Almost before the ink was dry on the Jeep purchase, AMC's Gerry Meyers assigned Jeep stylists to create a Hornet-based hauler. Jim Angers, Jeep's chief stylist, dubbed the project 'Cowboy' and the name stuck. Enthusiasm was high, there was even talk of four-wheel drive Cowboys.
Jim Alexander worked for AMC in product planning. He was assigned to head up the project. He visited Jeep's headquarters in Toledo, Ohio where he met Jeep's product planning team and then the stylists at their rented studios in Royal Oak, Michigan.
Alexander studied their sharp little hauler, done in the El Camino tradition. The project was stymied because of the large, integral side-sail panels used in the design. The immense cost of stamping those huge panels was prohibitive.
Alexander had been a stylist at AMC before moving to product planning. He calculated that a separate-box cab was as sharp looking as a integral-box cab. The project unsnarled.
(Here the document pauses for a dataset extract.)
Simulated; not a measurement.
{"formula": "YPO4", "space_group": "I4_1/amd", "property": "Seebeck coefficient against doping and temperature", "of": {"carriers": "holes"}, "method": {"name": "Boltzmann equation at a constant relaxation time, on HSE06's bands with spin–orbit coupling, as our own script fitted them to its levels and r²SCAN's", "program": "The DFT code and BoltzTraP2 26.3.1"}, "notes": ["BoltzTraP2 interpolated the bands from 177 k-points that symmetry leaves distinct, and misses further points near the edges by about 2 meV.", "Each mass is that of one parabolic band with as many holes and the same conductivity or Seebeck coefficient.", "The values without an axis are for grains of all orientations side by side.", "While one sign of carrier conducts, the coefficient depends on how the relaxation time changes with energy, and not on its length. The second set of values has scattering in proportion to the density of states, which in doped crystals missed measurements by more, nearly always falling short, and sometimes had the wrong sign.", "Doping only moves the Fermi level in the static crystal's bands, which is crude at 10²¹ per cm³. Phonon drag and polarons are left out, and whether the crystal can be so doped or so heated isn't calculated.", "The remaining notes are on the crystal's structure and ground state.", "The gap in r²SCAN is typically 20 to 30% too narrow, by our tests."], "caution": "Some of these results are doubtful; see the notes after them.", "structure": {"origin_choice": 2, "cell": {"a": 6.904, "c": 6.026}, "sites": [["Y", "4a", 0, 0.75, 0.125], ["P", "4b", 0, 0.25, 0.375], ["O", "16h", 0, 0.0754, 0.2157]], "relaxed_in": "r²SCAN", "starting_structure": "a measured one from the Crystallography Open Database"}, "values": {"net_doping_per_cm3": [1e+18, 1e+19, 1e+20, 1e+21], "seebeck_coefficient_microvolt_per_K": {"300 K": [667, 469, 276, 126], "600 K": [799, 601, 405, 227], "900 K": [864, 665, 468, 276]}, "seebeck_coefficient_with_scattering_by_density_of_states_microvolt_per_K": {"300 K": [610, 412, 218, 53], "600 K": [706, 508, 312, 135], "900 K": [779, 580, 383, 199]}, "seebeck_coefficient_by_axis_microvolt_per_K": {"a": {"300 K": [660, 462, 268, 117], "600 K": [783, 585, 389, 211], "900 K": [848, 650, 452, 262]}, "c": {"300 K": [719, 522, 327, 170], "600 K": [864, 666, 468, 278], "900 K": [908, 710, 511, 313]}}, "conductivity_over_relaxation_time_1e18_per_ohm_m_s": {"300 K": [0.0096, 0.096, 0.95, 8.8], "600 K": [0.0088, 0.088, 0.88, 8.5], "900 K": [0.0083, 0.083, 0.82, 8.1]}, "conductivity_over_relaxation_time_by_axis_1e18_per_ohm_m_s": {"a": {"300 K": [0.013, 0.13, 1.2, 11], "600 K": [0.011, 0.11, 1.0, 9.8], "900 K": [0.0092, 0.092, 0.92, 8.8]}, "c": {"300 K": [0.0034, 0.035, 0.36, 4.6], "600 K": [0.0053, 0.053, 0.54, 6.0], "900 K": [0.0064, 0.064, 0.65, 6.7]}}, "fermi_level_below_the_valence_band_top_eV": {"300 K": [-0.14, -0.08, -0.01, 0.08], "600 K": [-0.34, -0.22, -0.1, 0.04], "900 K": [-0.57, -0.39, -0.21, -0.02]}, "conductivity_mass_in_electron_masses": {"300 K": [2.9, 3.0, 3.0, 3.2], "600 K": [3.2, 3.2, 3.2, 3.3], "900 K": [3.4, 3.4, 3.4, 3.5]}, "seebeck_mass_in_electron_masses": {"300 K": [3.8, 3.9, 3.9, 4.8], "600 K": [5.3, 5.4, 5.4, 6.0], "900 K": [5.9, 5.9, 5.9, 6.0]}, "highest_power_factor_over_relaxation_time_1e10_W_per_m_K2_s": {"300 K": 14, "600 K": 44, "900 K": 62}, "doping_at_that_power_factor_per_cm3": {"300 K": 1e+21, "600 K": 1e+21, "900 K": 1e+21}, "seebeck_coefficient_at_that_power_factor_microvolt_per_K": {"300 K": 126, "600 K": 227, "900 K": 276}, "gap_of_these_bands_eV": 7.82}, "ground_state": {"method": "r²SCAN", "program": "dft", "energy_above_hull_meV_per_atom": 0, "magnetic_order": "none"}, "notes_on_the_results": {"notes": ["The bands are r²SCAN's, corrected by a fit to HSE06's own levels at 54 k-points. Near the edges the fit misses a point that is left out of it by about 7 meV, on average.", "The bands have a gap of 7.82 eV, against a gap of 6.59 eV in r²SCAN with spin–orbit coupling.", "Within 0.3 eV of their top, the valence bands have maxima at Γ (one valley), at a point near k = (0, 0, 0.4) (2 valleys, 0.15 eV lower) and at a point near k = (0, 0, 0.43) (2 valleys, 0.17 eV lower). Here k is in the reciprocal axes of the conventional cell. Valleys with a barrier of under 15 meV between them count as one.", "The highest power factor is sought among the dopings of 10¹⁷ to 10²¹ per cm³ that give the coefficient the carriers' own sign, and leave the Fermi level within 0.5 eV of the gap. At 300, 600 and 900 K it is still rising at one of those limits.", "The remaining notes are on the crystal's structure and ground state.", "Learned potentials relaxed some other structures of this formula and put them higher, and DFT didn't calculate them, so one may still be lower."], "on_the_method": {"known_error": "In our only tests with gaps over 1 eV in r²SCAN, on three oxides and TiCoSb, whose gaps reach 2.2 eV, it fell short of all 14 measured coefficients, typically by a third."}}, "run_times": {"this_property": ["r²SCAN+SOC single point with band energies, 3 runs (12 atoms, 4×4×4 k-mesh): from 9 s (bands at 18 k-points) to 24 s (bands at 153 k-points) on 16 vCPUs (AMD EPYC), summing to 43 s.", "r²SCAN+SOC single point with band energies, 2 runs (12 atoms, 4×4×4 k-mesh): 13 s (bands at 6 k-points) and 20 s (bands at 10 k-points) on 4 vCPUs (AMD EPYC).", "Gaussian-process model of a hybrid's correction to the bands, 3 runs: 1 to 2 s each on 4 vCPUs (Intel Xeon), summing to 5 s.", "HSE06+SOC single point with band energies, 2 runs (12 atoms, 3×3×3 k-mesh, light settings): 54 s (bands at 20 k-points) and 2.5 min (bands at 28 k-points) on 16 vCPUs (AMD EPYC).", "BoltzTraP2, band interpolation and Boltzmann transport (12 atoms, 12 bands, 177 irreducible k-points): 10 s on 4 vCPUs (Intel Xeon).", "BoltzTraP2, band interpolation and search for valleys (12 atoms, 12 bands, 177 irreducible k-points): 3 s on 4 vCPUs (Intel Xeon).", "Together these used 69 vCPU-minutes."]}}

Alexander solved other problems. He reasoned "if you can build a car with a stub fame at the front-like GM's Camaro—then why can't you do that at the back?" The truck progressed. An Ambassador gas tank was welded under the front half of the cargo bed and the spare tire fit neatly under the back half.
Looks like they were considering giving it a Jeep-like face.
Aero-Detroit was subcontracted to render drawings for the team. Alexander says,"we made the metal parts. The metal boxes were hand-beaten over wooden frames. We made wooden mdels, boxes and frames. The rear stub frame was welded on."
Alexander recalls, "a red styling mockup was made with a Gremlin front end. It had a more stylish, rakish rear but the bed wouldn't take a 1.8-metre (six-foot) long object. We built two more half-tonne trucks. One was a 4.2-litre (258-cubic inch) six-cylinder with a four-speed transmission. It was a pretty basic Hornet, done in yellow. It was shipped to the Southwest for testing. The other was made from an SC 360. We didn't have any in our stock so we got one from a dealer in Royal Oak and cut it in half. The 6-litre (360-cubic inch) eight-cylinder Cowboy was tested at AMC's proving grounds in Burlington, Wisconsin."